For my white paper, I will analyze the controversy regarding NCAA Division 1 athlete exploitation. The athletes at many Division 1 programs are the main reason for the extreme amounts of revenue generated, and they receive no direct compensation for their work. Many people think that the revenue numbers are way too large for these athletes not to benefit from their contributions, but at the same time, there are many people that believe that athletes are at these schools primarily for the academics, not to be an employee of the school. Due to the fact that I am still in the early stages of my research, I have not yet chosen a side of the argument, so I will analyze both sides.

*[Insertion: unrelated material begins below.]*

Benchmark for TiHg (P4/mmm)

Volume: calculated: DFT (PBEsol) 17.89 Å³/atom; revTPSS 18.18 Å³/atom; DFT (r2SCAN) 18.6 Å³/atom; MACE-MPA-0 (machine-learned potential) 18.8 Å³/atom; hybrid DFT (HSE06) 18.49 Å³/atom; DFT (PBE) 18.91 Å³/atom; OFR2 18.26 Å³/atom; PET-OMat-S (machine-learned potential) 18.93 Å³/atom | expt.: 18.29 Å³/atom (diffraction)
Lattice constant c: calculated: DFT (r2SCAN) 4.133 Å | expt.: 4.041 Å (AuCu (L1_0) type)
Lattice constant a: calculated: DFT (r2SCAN) 2.996 Å | expt.: 3.009 Å (AuCu (L1_0) type); 3.01 Å (L1_0)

For my second proposal, I will look at what the NCAA has to say about eligibility. Stated clearly on their main website, the NCAA makes it clear that amateur competition is the key principle of college athletics. The NCAA believes strongly that their athletes must be considered amateurs because they feel that student’s priorities need to remain on obtaining a quality educational experience. The NCAA put together strict guidelines to ensure that student-athletes remained amateurs. As stated on their website, In general amateurism requirements do not allow:
- Contracts with professional teams
- Salary for participating in athletics
- Prize money above actual and necessary expenses
- Play with professionals
- Tryouts, practice or competition with a professional team
- Benefits from an agent or prospective agent
- Agreement to be represented by an agent
- Delayed initial full-time collegiate enrollment to participate in organized sports competition
Student-athletes will often be bribed by certain schools to attend their school and play for their athletic teams. Also, when star student athletes are enrolled in universities and playing for their athletic teams, various professional organizations and sports agents will attempt to contact them to discuss their plans after college. The NCAA installed the rules above to prohibit such bribes and relationships. In my white paper, I will analyze the NCAA’s regulations and how they are treated by various universities and student-athletes across the country.